Scan the records for the string "modulus". State how many lines contain it and add nothing.

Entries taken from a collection

--------------------------------------------------

Crystal record: CsIBr (Cm)

CsIBr was built from CsBr2 (C2/m) by replacing 50% of the Br by I in an ordered pattern.

The geometry is from HSE06 (our DFT code, 420 eV cutoff) under symmetry constraints. Values from r2SCAN (our DFT code) and r2SCAN+D3(BJ)-ATM+SOC (our DFT code) follow a separate relaxation.

Computing times, on virtual CPUs of a shared Intel Xeon server
Method | k-points | One run
HSE06 (our DFT code) | 3×3×2 | 3.2 min on 1 CPU
r2SCAN (our DFT code) | 5×5×3 | 5.6 min on 1 CPU
mTASK (VASP) | 5×5×3 | not given
r2SCAN+D3(BJ)-ATM+SOC (our DFT code) | 5×5×3 | 3.4 min on 2 CPUs
CAM-B3LYP (our DFT code) | 3×3×2 | 3.3 min on 1 CPU
One run is the wall time to compute the 6-atom cell from scratch, at fixed geometry with those k-points, plus any analysis of its bands, orbitals and charges, which differs between methods. Semilocal runs correct the energies, forces and stresses of HSE06 (our DFT code) and CAM-B3LYP (our DFT code) for a coarse k-mesh, and a single run's time leaves them out.

The formation energy's elemental references include the Br2 molecule and the I2 molecule. The HSE06 k-mesh is coarse, which can put its gap about 0.05 eV off. A review of the runs doubts the band gap from CAM-B3LYP (our DFT code), as the step to a band edge, which was taken from another method's bands, may not hold here.

{"space_group": "Cm (No. 8)", "abc_angstrom": [9.602, 7.178, 9.635], "angles": [90, 92.27, 90], "sites": [["I", "2a", 0.1673, 0, 0.343], ["Br", "2a", 0.8188, 0, 0.6842], ["Br", "2a", 0.4185, 0, 0.0726], ["I", "2a", 0.6115, 0, 0.886], ["Cs", "2a", 0.207, 0, 0.7297], ["Cs", "2a", 0.7769, 0, 0.2845]]}

Band gap (eV): HSE06 gives 2.82, r2SCAN gives 2.00, r2SCAN+D3(BJ)-ATM+SOC gives 1.79
Formation energy (eV/atom): HSE06 gives −1.319, r2SCAN gives −1.449, r2SCAN+D3(BJ)-ATM+SOC gives −1.510
Volume per atom (Å³): HSE06 gives 55.30, r2SCAN gives 53.34, r2SCAN+D3(BJ)-ATM+SOC gives 51.77
Bulk modulus (GPa): HSE06 gives 6, r2SCAN gives 8

In HSE06 the gap is nearly direct. CAM-B3LYP typically makes a semiconductor's gap 2.5 eV too wide. The hybrid CAM-B3LYP in our DFT code disagrees on the band gap, giving 5.39 eV.

At 0 K, PBEsol in our DFT code finds a vibration that is very soft or unstable, though PBEsol in the program GPAW finds no imaginary vibration at the zone centre. Its HSE06 energy of mixing from CsBr2 and CsI2 in the C2/m structure is −11 meV/atom.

Crystal record: Ba2SbAs3P2 (P1)

Ba2SbAs3P2 was built from BaAs2P (C2/m; itself a constructed crystal) by replacing 25% of the As by Sb in an ordered pattern.

How was it computed?
VASP relaxed the cell in HSE06, with PBE PAW potentials (P, As, Sb_GW, Ba_sv_GW), a 520 eV cutoff, Gaussian smearing of 0.1 eV, 25% exact exchange screened at 0.2 1/Å, and energies, forces and stresses corrected to twice the k-points along each axis by r2SCAN's change. A copy was also relaxed with r2SCAN (VASP) and the machine-learned potential PET-OMAD-S.

Computing times, on virtual CPUs of a shared AMD EPYC server
Method | k-points | One run
HSE06 (VASP) | 2×2×3 | 5.8 min on 6 CPUs
r2SCAN (VASP) | 6×6×9 | 5.8 min on 16 CPUs
PET-OMAD-S | n/a | under 1 s on 1 CPU
One run is the wall time to compute the 8-atom cell from scratch, at fixed geometry with those k-points, plus any analysis of its bands, orbitals and charges, which differs between methods. Semilocal runs correct the energies, forces and stresses of HSE06 (VASP) for a coarse k-mesh, and a single run's time leaves them out.

Spin-orbit coupling is left out of the properties listed below, though the crystal holds Sb. The formation energy's elemental references include orthorhombic P. The HSE06 k-mesh is coarse, which can put its gap about 0.05 eV off.

Where are the atoms?
The crystal is triclinic (P1). Its primitive cell in extended XYZ format, in Å:
8
Lattice="6.0319 -4.0981 0.0093 5.9964 4.0458 0.0069 -2.0246 0.0075 4.605" pbc="T T T"
P 4.89 0.015 0.016
P 7.086 0.094 0.079
Sb 5.696 -1.971 3.409
As 4.306 1.876 1.262
As 4.35 -1.927 1.155
As 5.595 1.899 3.339
Ba 1.481 -0.157 1.524
Ba 8.636 -0.017 3.097

What is known of its stability?
At 0 K, PET-OMAD-S finds no imaginary vibration in a supercell of 64 atoms. Its HSE06 energy of mixing from BaAs2P and BaSb2P in the C2/m structure is +11 meV/atom.

What does the calculation predict?
Property | HSE06 | r2SCAN | PET-OMAD-S
Band gap (eV) | 0.84 | 0.54 | n/a
Formation energy (eV/atom) | −0.702 | −0.744 | −0.594
Volume per atom (Å³) | 28.21 | 28.56 | 27.34
Bulk modulus (GPa) | n/a | n/a | 38

In HSE06 the gap is indirect. PBEsol in the program VASP disagrees on the band gap, giving 0.05 eV.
Ca5MgSSe5 (Cm)

Ca5MgSSe5 was derived from Mg6SSe5 (C2/m) by replacing 83.3% of the Mg by Ca in an ordered pattern.

Method
r2SCAN: meta-GGA DFT (our DFT code), gave the structure
G0W0@HSE06: many-body GW (VASP), at the r2SCAN geometry
PBEsol: plane-wave DFT (our DFT code), relaxed for itself

Computing times, on virtual CPUs of a shared AMD EPYC server
Method | k-points | One run
r2SCAN (our DFT code) | 5×5×4 | 2.3 min on 1 CPU
PBEsol (our DFT code) | 5×5×4 | 96 s on 1 CPU
HLE17 (VASP) | 5×5×4 | not given
HSE06 (our DFT code) | 3×3×2 | 50 s on 2 CPUs
G0W0@HSE06 (VASP) | 2×2×2 | not given
evGW@r2SCAN (VASP) | 2×2×2 | not given
One run is the wall time to compute the 12-atom cell from scratch, at fixed geometry with those k-points, plus any analysis of its bands, orbitals and charges, which differs between methods.

The G0W0@HSE06 gap is rough, as its basis and k-mesh aren't fully converged. The formation energy's elemental references include the S8 molecule.

Structure
The crystal is monoclinic (Cm). Its primitive cell in POSCAR format:
Ca5MgSSe5
1.0
3.5716 -6.1768 -0.0054
3.5716 6.1768 -0.0054
-2.3931 0 6.7263
Ca Mg S Se
5 1 1 5
Direct
0.2546 0.2546 0.7475
0.9109 0.5815 0.7464
0.0915 0.4175 0.2525
0.4175 0.0915 0.2525
0.5815 0.9109 0.7464
0.742 0.742 0.2549
0.5084 0.5084 0.4931
0.9922 0.9922 0.0059
0.6706 0.3464 0.007
0.3464 0.6706 0.007
0.8309 0.1536 0.4934
0.1536 0.8309 0.4934

Properties
Band gap (eV): r2SCAN gives 2.66, G0W0@HSE06 gives 4.06, PBEsol gives 2.03
Formation energy (eV/atom): r2SCAN gives −2.184, PBEsol gives −1.928
Volume per atom (Å³): r2SCAN gives 24.72, PBEsol gives 23.97
Mean static permittivity: r2SCAN gives 13.5, PBEsol gives 13.8

In r2SCAN the gap is indirect; the valence edge is mainly Se p; the conduction edge is mainly Ca d. evGW@r2SCAN tends to overestimate gaps. The self-consistent evGW@r2SCAN in the program VASP gives a band gap of 4.45 eV.

Stability
At 0 K, r2SCAN finds no imaginary vibration at the zone centre. Its r2SCAN energy of mixing from Mg6SSe5 and Ca6SSe5 in the C2/m structure is +20 meV/atom.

Computed properties of CsAgP2S6 (Imm2)

CsAgP2S6 was built from CsTlP2S6 (Imm2; itself made from TlPS3 by substitution) by replacing Tl by Ag.

Structure relaxed by PBEsol in the program GPAW. Also run on that structure: the hybrid HSE06 (VASP).

Computing times, on virtual CPUs of a shared server
Method | k-points | One run
PBEsol (GPAW) | 5×5×5 | 3.4 min on 2 CPUs
mBJ (VASP) | 5×5×5 | not given
HSE06 (VASP) | 3×3×3 | not given
One run is the wall time to compute the 10-atom cell from scratch, at fixed geometry with those k-points, plus any analysis of its bands, orbitals and charges, which differs between methods.

An atom moved by 1.2 Å as the cell relaxed, so its bonds may not be those that it was built with. A machine-learned potential finds that this structure, once disturbed, distorts and gains at least 18 meV per atom. The HSE06 k-mesh misses a band edge, which was reached by a step of 0.08 eV along the PBEsol bands. The formation energy's elemental references include orthorhombic P and the S8 molecule.

The crystal is orthorhombic (Imm2). Its primitive cell in JSON:
{"lattice_angstrom": [[4.5567, 4.2651, -3.684], [-4.5567, 4.2651, 3.684], [4.5567, -4.2651, 3.684]], "species": ["P", "P", "S", "S", "S", "S", "S", "S", "Cs", "Ag"], "fractional": [[0.3651, 0.0278, 0.3374], [0.6904, 0.0278, 0.6626], [0.2435, 0.8011, 0.9908], [0.8102, 0.8011, 0.5575], [0.7113, 0.2113, 0.5], [0.3473, 0.8473, 0.5], [0.8102, 0.2527, 0.0092], [0.2435, 0.2527, 0.4425], [0.6864, 0.6864, 0.0], [0.092, 0.092, 0.0]]}

At 0 K, the machine-learned potential PET-OMat-S+D3(BJ) finds it unstable, with imaginary vibration at the zone centre (down to 43i cm⁻¹).

Band gap (eV): PBEsol gives 0.84, HSE06 gives 1.98
Formation energy (eV/atom): PBEsol gives −0.394
Volume per atom (Å³): PBEsol gives 28.64

In PBEsol the gap is direct; the valence edge is mainly S p and Ag d; the conduction edge is mainly S p and P s. Local-orbital PBE in the program CP2K disagrees on the volume per atom, giving 34.58 Å³. The machine-learned potential PET-OMat-S+D3(BJ) disagrees on the volume per atom, giving 26.40 Å³.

--------------------------------------------------

Task output -> 2